Departments were unable to plan a number of years ahead. That meant they could not commence many important projects, even those they could fund in the initial year, because of the uncertainty about funding availability in future years.
The new National Development Plan makes provision for multi-annual funding which will allow a range of important transport, health, energy and education projects to be undertaken over the coming decade.
The current very rapid growth in the economy means that in a number of important areas the economy is “outgrowing its clothes”. We also need to plan ahead for anticipated significant population growth. New schools are needed for more pupils; new homes are needed for our growing population; and new investment in transport infrastructure is needed to get people to work.
The current plan is the fifth in a series. This type of national development plan, setting out a structured approach to future public investment, was first introduced in 1989 at the behest of the EU, which wanted to see a programmed approach to the investment that it was substantially co-funding. Investment planning on a medium-term basis became the norm, replacing a previously haphazard approach.
More important
As a condition of its funding the EU required the plans to be based on evidence of where investment should be prioritised to best promote economic, social and environmental progress. The requirement for evidence-based investment decisions was probably even more important than the actual funding itself. Prior to that, evidence had played little role in such decisions.

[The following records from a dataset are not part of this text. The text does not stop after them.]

First-principles data

| compound | symmetry | system | measured | theory | result |
|---|---|---|---|---|---|
| magnesium germanium nitride (MgGeN<sub>2</sub>) | No. 156 | - | MgGeN2 (Pna21): band gap = 4.28 eV (film, optical transmittance) | DFT (PBE) | theoretical bandgap energy 0.17 eV |
| Zn2Ge2As3P | C2 | - | - | r2SCAN meta-GGA | mass per unit volume 5.053 g/cc; average nearest-neighbour interatomic distance 2.386 Å; unit cell dimension a 12.40 Å; b 5.626 Å; lattice constant c 5.605 Å; β (conventional cell) 116.6 ° |
| Ba<sub>2</sub>PtAuAs<sub>2</sub> (barium platinum gold arsenide) | No. 187 | - | - | DFT (PBEsol) | unit cell dimension a 4.399 Å; lattice constant c 9.373 Å; mass per unit volume 8.633 g/cc; average nearest-neighbour interatomic distance 2.827 Å; minimum nearest-neighbour distance 2.540 Å |
| Bi1 Sb1 Se3 | - | free-standing 2D crystal | - | HSE06 hybrid DFT | E<sub>vac</sub> − E<sub>VBM</sub> 6.03 eV |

Calculated properties

The (100) surface of Al2Cu (C2/m) (20.1 Å film) was studied in LDA, where its work function equals 4.36 eV.

3R-LaCuO2 (11-20) (thickness t = 9.6 Å) was studied in GGA-PBE, where its electron affinity equals 1.53 eV.

A 2D form of MoW3S8 was studied in GGA-PBE (remark: doubtful: it includes the strain energy of another functional's geometry), where its energy of mixing from MoS2 and WS2 as such sheets equals -1.786 meV/atom.

Within GGA-PBE, rhombohedral HfNbC2 (R-3m) (remark: doubtful: it includes the strain energy of another functional's geometry) is found to have a formation energy of -0.85 eV per atom.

Simulation summary

Crystal, Symmetry, Case, Theory, E_vac − E_VBM [eV], measured
orthorhombic tridymite (O₂Si), C222₁, "(110) facet, 13.2 Å thick", DFT (PBE), 6.54, O2Si (amorphous): ionisation energy 9.4 eV
monoclinic ordered MoS₁.₅Se₀.₅, C2/m, "2D slab, 2 layers thick", DFT (r2SCAN), 5.82, -
InGaAl2N4, Cm, "(010) surface, 4.9 Å film", PBE0@PBE, 6.52, -
(11-20) wurtzite AlSb surface, -, 8.7 Å thick, PBEsol+D3(BJ), 5.17, AlSb (F-43m): ionisation energy 5.2 eV
(110) zircon-type AsO₄Y surface, -, 5.0 Å thick, DFT (PBEsol), 7.62, -
(010) CdSb-type SbZn surface, -, 7.8 Å thick, DFT (PBE), 4.52, -
(110) anatase O₂Ti surface, I4₁/amd, 6.7 Å thick, BLYP, 6.38, "O2Ti (anatase, I41/amd): ionisation energy 7.3 eV (valence band maximum relative to vacuum)"
CdP₂Si, -, "(11-20) thin film, ca. 8 Å thick, in the ordered crystal's own setting, outermost P sites occupied by Sb", hybrid DFT (HSE06), 5.17, -
cubic diamond (C), -, "(111) facet, 6.2-Å-thick slab passivated with hydrogen", HSE06@PBE, 4.43, -
rhombohedral Bi₂GeTe₄, R-3m, "2D slab, 2 layers thick", DFT (LDA), 5.11, -
GaLiTe₂, -, "(11-20) thin film, ca. 11 Å thick, in the ordered crystal's own setting, outermost Te sites occupied by Se", optB86b-vdW, 5.34, -
(11-20) trigonal ordered CdS₀.₅Se₀.₅ surface, P3m1, 8.4 Å thick, DFT (LDA), 6.06, -
trigonal CuI, P3m1, "2D slab, 3 layers thick", PBE+D3(BJ)+SOC, 4.39, CuI (F-43m): ionisation energy 5.2 eV
rhombohedral InTe, R3m, "2D slab, 1 layer thick", PBE+D3(BJ), 5.47, -
trigonal GaInSSe, P3m1, "2D slab, 2 layers thick", DFT (LDA), 6.01, -
Si2CGe, P3m1, "(11-20) surface, 3.5 Å film", DFT (PBE), 4.52, -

Simulation summary

Compound, Space group, Method, Remark, Formation energy [eV/atom]
BaLaGa2O6, Fm-3m, DFT-LDA, -, -2.6
rhombohedral Al2Mo3Nb3, R32, SCAN, -, -0.2
cubic InScLuMg, F-43m, DFT (PBEsol), -, -0.3
hexagonal Al3Nb2Hf2, P6/mmm, r2SCAN meta-GGA, -, -0.3
cubic MgSc2Ba, Fm-3m, HSE06 hybrid DFT, -, 0.4
triclinic K2SeSO8, P1, DFT-LDA, doubtful: it includes the strain energy of another functional's geometry, -1.5
tetragonal GaAg2BS4, I-4, PET-OMAD-S (machine-learned potential), -, -0.4
Ti2TaPb, P4/mmm, PET-OMAD-S (machine-learned potential), -, -0.1
Sn4SiGe3, R3m, HSE06 hybrid DFT, -, 0.1
In3Al2N4Sb, Imm2, HSE06 hybrid DFT, -, -0.2
triclinic SnZnCu2S3Se, P1, r2SCAN meta-GGA, -, -0.6
cubic ZnCuNiSc, F-43m, HSE06 hybrid DFT, -, -0.3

Ga4NiPt2Y (space group R-3m, no. 166) | SevenNet-l3i5 (machine-learned potential) | polycrystalline shear modulus in the Voigt-Reuss-Hill approximation: 20.70 GPa | Young's modulus E in the Hill approximation: 58.74 GPa | C11: 169.3 GPa | C12: 121.9 GPa | C13: 96.32 GPa | C33: 136.1 GPa
Cu4TlRbCl4I2 (space group Pm, no. 6) | PET-MAD-S 1.6 (machine-learned potential) | bulk modulus B: 18 GPa
Ge2SeTe (space group Pmn2_1, no. 31), (010) plane strained biaxially by +1.2% | rev-vdW-DF2 | direction-averaged hole mass mh (harmonic mean): 0.272 mₑ | strain energy per atom: 1.878 meV/atom | mean in-plane stress (negative in compression): 0.979 GPa
HgCd3Se4 (space group Pmm2, no. 25) | HSE06 | theoretical density: 6.079 g/cm³ | average nearest-neighbor distance: 2.663 Å | lattice constant a: 4.355 Å | unit-cell edge length b: 8.703 Å | c-axis lattice parameter: 6.153 Å | ⟨d⟩ from the Se site to its 4 NNs: 2.665 Å
Sn2NbTaZrHf (space group Ama2, no. 40) | r²SCAN | theoretical electronic band gap: 0.00 eV
Ti6C5S (space group C2/m), at 9 GPa | LDA | DOS near EF (about ±0.4 eV): 0.302 states/eV per atom
B2NP (space group Pmn2_1, no. 31) | sX-LDA | V/N: 8.3 Å3/atom
AlGeP (space group P3m1, no. 156) | PET-OMat-S (machine-learned potential) | polycrystalline shear modulus in the Voigt-Reuss-Hill approximation: 46.25 GPa | Young's modulus E in the Hill approximation: 114.3 GPa | C11: 141.2 GPa | C12: 43.03 GPa | C13: 32.44 GPa | C33: 152.0 GPa
NaCsPo (space group P4/nmm, no. 129) | PET-MAD-S 1.6 (machine-learned potential) | bulk modulus B: 13 GPa
CrSe (space group P63/mmc) | PBEsol | DOS near EF (about ±0.2 eV): 0.760 states/eV per atom | spin polarisation near the Fermi level: 42.78 % | largest atomic spin magnetic moment: 3.158 μ_B | magnetocrystalline anisotropy energy (MAE, easy axis positive): -0.082 meV/atom | MCA energy density (+ easy axis, − easy plane): -0.767 MJ/m³ | element-resolved orbital moment for the most magnetic element: -0.006 μ_B [expt.: ordered moment 2.9 μB (powder, for Cr, in the basal plane, neutron diffraction)]
CrRuIr2 (space group P4/mmm) | PBEsol | V/N: 13.3 Å3/atom
TiTa2Si3C6 (space group P3m1, no. 156), (11-20)-plane biaxial strain: +3%, cell clamped out of plane | PET-OMat-S (machine-learned potential) | strain energy per atom: 29.59 meV/atom | mean in-plane stress (negative in compression): 12.16 GPa
Cd5ScLu4 (space group P4/mmm, no. 123) | r²SCAN | E_form: -0.34 eV per atom
Hg2Mg4STe5 (space group P3m1, no. 156), at 1 GPa | TM | theoretical electronic band gap: 0.00 eV
GeS2 (space group P63/mmc) | r²SCAN+D3(BJ) | V/N: 18.6 Å3/atom [expt.: GeS2 (I-42d): volume 22.88 Å³/atom (diffraction)]
NiAs-type TiTe (space group P6_3/mmc, no. 194) | LDA | DOS near EF (about ±0.2 eV): 0.754 states/eV per atom | average Fermi velocity: 2.075 10⁵ m/s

Monitoring and review requirements built-in to the process also led to investment decisions being revised where they were not delivering value. As a result, both Irish and EU taxpayers got much better value for money.
Partly because key features of the plans were underpinned by evidence, no dramatic changes took place over the course of successive medium-term plans despite governments changing. Naturally new governments undertook some limited reprioritisation to reflect their different interests.
With the gradual wind-down of EU funding after 2000, the external imperative to base investment plans on evidence was lost. In examining the last NDP, published in 2006, it is striking how much less detailed evidence was available to allow appropriate prioritisation of projects within and across the different sectors. While the EU had ensured that the taxpayer got better value for money in the 1990s, the following decade saw a move backwards to more ad hoc decision-making.
Specific projects
The new NDP was accompanied by a range of documents, but very little supporting evidence was made available to explain why specific projects were chosen and why certain areas for investment were prioritised. Any underpinning evidence needs to be made readily accessible to the public so we can judge the quality of the decisions made, and see which decisions are lacking a clear rationale.
For example, anyone who has driven from Cork to Limerick knows how important it is to dramatically improve this road. However, the decision to build the road to motorway standard, rather than a cheaper high-quality dual-carriageway, needs some justification in terms of future traffic volumes and value for money.
An investment programme on the scale of this NDP will have significant macro-economic implications. Unlike all previous NDPs, the failure to address these implications is a glaring omission.
Construction bubble
In relation to the 2006 NDP, the ESRI pointed out at the time that its scale would inflate an already growing construction bubble. It had recommended that either a smaller investment plan be implemented or that action be taken, via tax measures, to restrict commercial building activity to make space for the NDP. The then government was unhappy with this recommendation, and continued to inflate the bubble. The rest is history.
Given that the Minister for Finance has repeatedly expressed concerns about the possibility of overheating in the economy, it is surprising that the NDP documents do not analyse this problem. It is urgent that the macro-economic implications are teased out and addressed before implementation of the NDP begins in the next budget.